Cobalt oxide (Co3O4) nanoparticles (NPs), with average crystallite size < 61 nm, were prepared by a sol–gel method. Two allowed direct optical band gaps of 1.445 and 1.915 eV are found for Co3O4 NPs. Sodium carboxymethyl cellulose (Na-CMC)/polyvinyl alcohol (PVA) blend was doped with Co3O4 at different concentrations < 1.0 wt.% to study the electrical and dielectric properties of these nanocomposite films. Scanning electron microscopy images revealed a good dispersion of Co3O4 NPs on the surface of the CMC/PVA films. The current–voltage characteristics are of non-ohmic behavior. The dielectric permittivity (e’) was studied in the frequency and temperature range of 5.0 kHz–5.0 MHz and 308–408 K and was found to depend on the Co3O4 content. The dielectric loss (e”) also increases and shows wave-like behavior with increasing Co3O4 ratio.
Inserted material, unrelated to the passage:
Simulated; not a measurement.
{"formula": "TaW3", "space_group": "Cm", "property": "electric field gradients and quadrupole couplings", "method": {"name": "r²SCAN", "program": "dft", "known_error": "In our tests on 74 crystals, 83 quadrupole couplings of various elements lay typically 10% from the measured ones, and within 25% four times in five, though small ones can be far off."}, "notes": ["The gradients are for atoms at rest. Vzz is the tensor's principal value of largest size. A coupling is the size of eQVzz/h, for the isotope's tabulated quadrupole moment Q (Stone, IAEA, INDC(NDS)-0833, 2021). A site's number counts its element's sites in the structure's order.", "Spin–orbit coupling is left out, which can move the gradients at and beside Ta and W. In our tests it moved some heavy elements' by next to nothing, and Bi's in Bi₂Se₃ by over half."], "caution": "Some of these results are doubtful; see the notes after them.", "values": {"sites": {"Ta1": {"Vzz_1e21_V_per_m2": -4.97, "asymmetry": 0.85, "Vzz_axis": "at 72° to its shortest bond (to W)", "isotope": "181Ta", "quadrupole_coupling_size_MHz": 381, "highest_NQR_line_MHz": 75.3}, "Ta2": {"Vzz_1e21_V_per_m2": -4.39, "asymmetry": 0.94, "Vzz_axis": "at 73° to its shortest bond (to W)", "isotope": "181Ta", "quadrupole_coupling_size_MHz": 337, "highest_NQR_line_MHz": 65.3}, "Ta3": {"Vzz_1e21_V_per_m2": 6.87, "asymmetry": 0.54, "Vzz_axis": "at 53° to its shortest bond (to W)", "isotope": "181Ta", "quadrupole_coupling_size_MHz": 527, "highest_NQR_line_MHz": 109}, "Ta4": {"Vzz_1e21_V_per_m2": 3.75, "asymmetry": 0.2, "Vzz_axis": "along its bonds to Ta and W", "isotope": "181Ta", "quadrupole_coupling_size_MHz": 287, "highest_NQR_line_MHz": 61.3}, "W1": {"Vzz_1e21_V_per_m2": 6.51, "asymmetry": 0.87}, "W2": {"Vzz_1e21_V_per_m2": -4.76, "asymmetry": 0.44}, "W3": {"Vzz_1e21_V_per_m2": 4.1, "asymmetry": 0.41}, "W4": {"Vzz_1e21_V_per_m2": null}, "W5": {"Vzz_1e21_V_per_m2": 4.28, "asymmetry": 0.41}, "W6": {"Vzz_1e21_V_per_m2": -6.24, "asymmetry": 0.53}, "W7": {"Vzz_1e21_V_per_m2": 5.31, "asymmetry": 0.33}, "W8": {"Vzz_1e21_V_per_m2": -5.51, "asymmetry": 0.48}}}, "structure": {"cell": {"a": 9.051, "b": 9.035, "c": 6.387, "beta": 90.05}, "sites": [["Ta", "2a", 0, 0, 0], ["Ta", "2a", 0.0003, 0, 0.4971], ["Ta", "2a", 0.2534, 0, 0.7499], ["Ta", "2a", 0.5036, 0, 0.4967], ["W", "2a", 0.253, 0, 0.2473], ["W", "2a", 0.5033, 0, 0.9995], ["W", "2a", 0.7503, 0, 0.247], ["W", "2a", 0.7504, 0, 0.7495], ["W", "4b", 0.0017, 0.2513, 0.247], ["W", "4b", 0.0018, 0.2511, 0.7494], ["W", "4b", 0.2519, 0.2509, 0.4973], ["W", "4b", 0.2518, 0.251, 0.9996]], "relaxed_in": "r²SCAN", "starting_structure": "a calculated one from the Alexandria database"}, "ground_state": {"method": "r²SCAN", "program": "dft", "energy_above_hull_meV_per_atom": 14, "magnetic_order": "none"}, "notes_on_the_results": {"notes": ["In 10²¹ V/m², Vzz comes out as +3.73 (asymmetry 0.78) at W4. That isn't given as a value, since it changes much with the k-points.", "At Ta1, a coarser mesh of k-points changes the gradient by 8%.", "At Ta2, a coarser mesh of k-points changes the gradient by 21%.", "At Ta3, a coarser mesh of k-points changes the gradient by 10%.", "At Ta4, a coarser mesh of k-points changes the gradient by 10%.", "By Löwdin's projections, Ta1's d orbitals hold 4.13 electrons, and dxy + dx²−y² − (dxz + dyz)/2 − dz² is 0.00, with z along the axis of Vzz; Ta2's d orbitals hold 4.12 electrons, and dxy + dx²−y² − (dxz + dyz)/2 − dz² is +0.01, with z along the axis of Vzz; Ta3's d orbitals hold 4.15 electrons, and dxy + dx²−y² − (dxz + dyz)/2 − dz² is −0.04, with z along the axis of Vzz. These counts move charge from anions to cations, so they compare only between sites with like neighbours, and to about 0.03 electron. A positive imbalance makes Vzz more positive, but uneven p orbitals, which aren't counted, often outweigh it.", "At W1, W2, W3, W5, W6, W7 and W8, a coarser mesh of k-points may change the gradient by up to a quarter, or by 0.04 × 10²¹ V/m² where it is small.", "We haven't compared a gradient at W1, W2, W3, W5, W6, W7 and W8 with measurement, so the known error doesn't cover it.", "Where the asymmetry is near 1, Vzz's sign and axis say little.", "The remaining notes are on the crystal's structure and ground state.", "Another structure of this formula, one from OQMD in space group Immm, lies 9 meV per atom below the crystal."]}, "run_times": {"this_property": ["r²SCAN single point with electric field gradients, 2 runs (16 atoms): 28 s (320 k-points) and 41 s (700 k-points) on 16 vCPUs (AMD EPYC).", "r²SCAN single point (16 atoms, 320 k-points): 36 s on 16 vCPUs (AMD EPYC).", "Together these used 28 vCPU-minutes."]}}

Increasing Co3O4 NPs content leads to the formation of more number of three-dimensional semiconducting connected networks inside CMC/PVA matrix, leading to increasing both DC and AC conductivities. The correlated barrier hopping (CBH) is the most suitable mechanism to explain the AC conduction behavior in the Co3O4/ Na-CMC/PVA nanocomposite films.